Supplied text:
· · ·
Contact: Jared Blank, CEO at Tripmela
Location: New York, NY
Industry: Travel, Internet Publishing, B2C
Annual revenue: Confidential
Number of employees: Confidential

Quick Read:

New York-based Tripmela, Inc., an online travel publisher, has found its niche in India—where the Internet population has grown from 4.9 million in 2000 to 46 million in 2007 (source: Internet & Mobile Association of India), the online travel industry was named the country's leading and fastest-growing e-commerce category, and the Official Airline Guide (OAG) reported a 62% increase in the domestic low-cost travel sector between 2006 and 2007.

Tripmela aggregates the top travel bargains available to the Indian market on its site and sends out a weekly "10 Best Deals" newsletter to its subscriber base, offering a single, user-friendly portal comparable to TravelZoo in the United States.

Like much of the Indian Internet industry, however, Tripmela was still in its infancy when 2008 rolled around. Although its Web site had been launched, advertiser partnerships established, and funding secured, the task of generating a steady stream of Web traffic remained a serious challenge. The company attempted cost-per-click (CPC) and other paid-search campaigns to grow its email newsletter list (its greatest revenue driver), but those efforts turned out to be inefficient and ultimately too expensive.


"CPC gave a false sense of control—a control of cost—but what we really cared about was the cost to acquire a subscriber," said Jared Blank, CEO at Tripmela. "To get a good cost-per-acquisition metric, we had to have two things in place: (a) a strong cost per lead, and (b) a high quality of leads that would drive higher conversion rates."
· · ·
Work order:
Answer these from the Tripmela case text:
1. What is the name of the newsletter that Tripmela sends out each week?
2. Which U.S. portal is Tripmela's site compared to?
3. What two things does Jared Blank say had to be in place to get a good cost-per-acquisition metric?

Recorded data:
· · ·
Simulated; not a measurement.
{"material": "Te in Co at 800 K", "family": "solutes at the grain boundaries of liners, plugs and other chip metals", "design": {"metal": "Co", "solute": "Te", "kelvin": 800}, "subject": "A solute's segregation to high-angle grain boundaries of a metal", "method": "The DFT code: r²SCAN with PAW at 420 eV and Gaussian smearing of 0.2 eV, extrapolated to none, with spin where the host is Co, and a starting spin on solutes that may keep one. One solute lies in a crystal of 96 to 128 atoms, or at one of three high-angle boundaries in a periodic bicrystal of 80 to 112. The learned potential PET-OMat (or PET-MAD, for Ti, and for O and F in Co, Mo and W) picks up to four sites at each, and DFT relaxes them. The boundaries' widths, the harmonic vibrations and the thermal expansion come from such a potential. White and Coghlan's isotherm combines the sites. Each energy is corrected, from DFT's stress, for the strain that the cell would release if the grain could swell or the boundary widen. The boundary's stiffness is the potential's.", "check_against_measurements": {"summary": "No usable free energy of one solute was found measured in any of these metals, so the checks are on others. On fourteen pairs in Cu, Ni, Al, Pt and Nb, the change between two solutes was 0.28 eV off, against 0.46 for predicting no change, and on ten in Fe it was 0.55 against 0.35, mostly since P and S were 1.1 and 0.7 eV too strong, with nearly every large change in the right direction. The measured values were about 0.6 of ours, so the error grows with the strength. Four pairs in hcp metals were checked, which is too few for a verdict. Ca and Y in Mg (−0.37 and −0.25 eV) were near the −0.32 and −0.27 that we derived from single boundaries' profiles (Mouhib 2024, whose own value from the peak is about −0.16, and Robson 2016). Co and Cr in Zr were too strong by 1.2 and 0.5 eV, against tracer diffusion's −0.07 and 0 (Corvalán Moya 2007), and the cause is unchecked. In an as-grown Ru film, which needn't be at equilibrium, one impurity that segregates in our calculation wasn't enriched at the boundaries (Wang and co-workers). Nothing checks the deepest site or the added volume, and the clean boundaries' energies, which the reports print, failed a check against hot metals, by threefold in W and Mo.", "properties": {"free energy of segregation to the boundaries": {"bar": "unchecked", "least_change_taken_as_resolved": "0.7 eV"}}, "failed": {"a clean boundary's energy": "an error in a change of 0.60 in the logarithm, against a bar of 0.30 and 0.50 for predicting no change"}}, "limits": "Three ordered boundaries stand for a polycrystal's. The sites fill independently, so solutes neither attract nor repel one another, beyond their own images 5 to 10 Å away. Whether the solute would dissolve or precipitate isn't tested. A site is set aside if the boundary rebuilds around it and stays so without the solute. In the small cell one grain can slide about 1 Å towards a solute. Such sites are kept, and their number is rough. A solute with no preference comes out near −0.05 eV, since the sites that are counted can make several monolayers. The boundaries in Ti, hcp Co and Au include twins or other boundaries of low energy, since some that are more general rebuild in the potential. r²SCAN in the DFT code gives hcp Co a fault of −75 mJ/m², against a measured 27 (Korner 1983), and magnetises Pd, which is held nonmagnetic here. The causes are unchecked. A solute with spin starts from one state in each cell, and no lower one is sought. In test cells of non-magnetic metals, of which only Cu's had a grain boundary, other starts lowered none by more than 0.13 eV, except Co in Au (0.7 eV). At the twist boundaries of Ti and hcp Co, the k-mesh lacks some of the cell's symmetry along its long axis, which the DFT code may warn of. The effect wasn't measured.", "values": [{"property": "volume that one dissolved atom adds", "value": 9.048, "unit": "Å³"}, {"property": "free energy of segregation to the boundaries", "value": -1.029, "unit": "eV"}, {"property": "segregation energy at the deepest site that was calculated", "value": -1.197, "unit": "eV"}], "free_energy_of_segregation_eV_by_kelvin": {"400": -1.002, "500": -1.012, "600": -1.019, "700": -1.024, "800": -1.029, "900": -1.034}, "report": "Co is fcc here, with a = 3.514 Å and a bulk modulus of 210 GPa, and is ferromagnetic, with 1.95 µB an atom.\nIn the grain, Te (in place of one Co, 12 neighbours at 2.58 Å and the next at 3.53) changes the volume by +9.05 Å³, or +83% of one Co atom's. The learned potential PET-OMat relaxed that cell, and r²SCAN relaxed it further.\nThe energy to move one Te from the grain to each site, without vibrations, so that a negative one attracts it. The learned potential PET-OMat picked and first relaxed these sites, and r²SCAN in the DFT code relaxed them further wherever its forces asked for that. A site's number names a place in that clean boundary, and is the same for every solute in this metal. Its count can take in other sites that are nearly alike.\n  Σ5(210) tilt, clean 1.48 J/m² at 0 K:\n    -1.20 eV, counted as 7.2 sites/nm² (in place of one Co, 0.0 Å from site 3, 12 neighbours at 2.64–2.70 Å and the next at 3.51)\n    -0.94 eV, counted as 14.5 sites/nm² (in place of one Co, 0.1 Å from site 1, with like sites only 2.18 Å apart, 10 neighbours at 2.34–2.78 Å and the next at 3.42)\n    -0.83 eV, counted as 14.5 sites/nm² (in place of one Co, 0.2 Å from site 2, 11 neighbours at 2.51–2.84 Å and the next at 3.17)\n  Σ5(310) tilt, clean 1.42 J/m² at 0 K:\n    -1.01 eV, counted as 5.1 sites/nm² (in place of one Co, 0.1 Å from site 2, 14 neighbours at 2.56–2.97 Å and the next at 3.48)\n    -0.91 eV, counted as 10.2 sites/nm² (in place of one Co, 0.1 Å from site 3, with like sites only 2.21 Å apart, 10 neighbours at 2.36–2.76 Å and the next at 3.41)\n    -0.72 eV, counted as 5.1 sites/nm² (in place of one Co, 0.1 Å from site 1, 10 neighbours at 2.47–2.68 Å and the next at 3.40)\n  Σ5(100) twist, clean 1.22 J/m² at 0 K:\n    -0.91 eV, counted as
· · ·
Output below:
1. "10 Best Deals"
2. TravelZoo
3. A strong cost per lead, and a high quality of leads that would drive higher conversion rates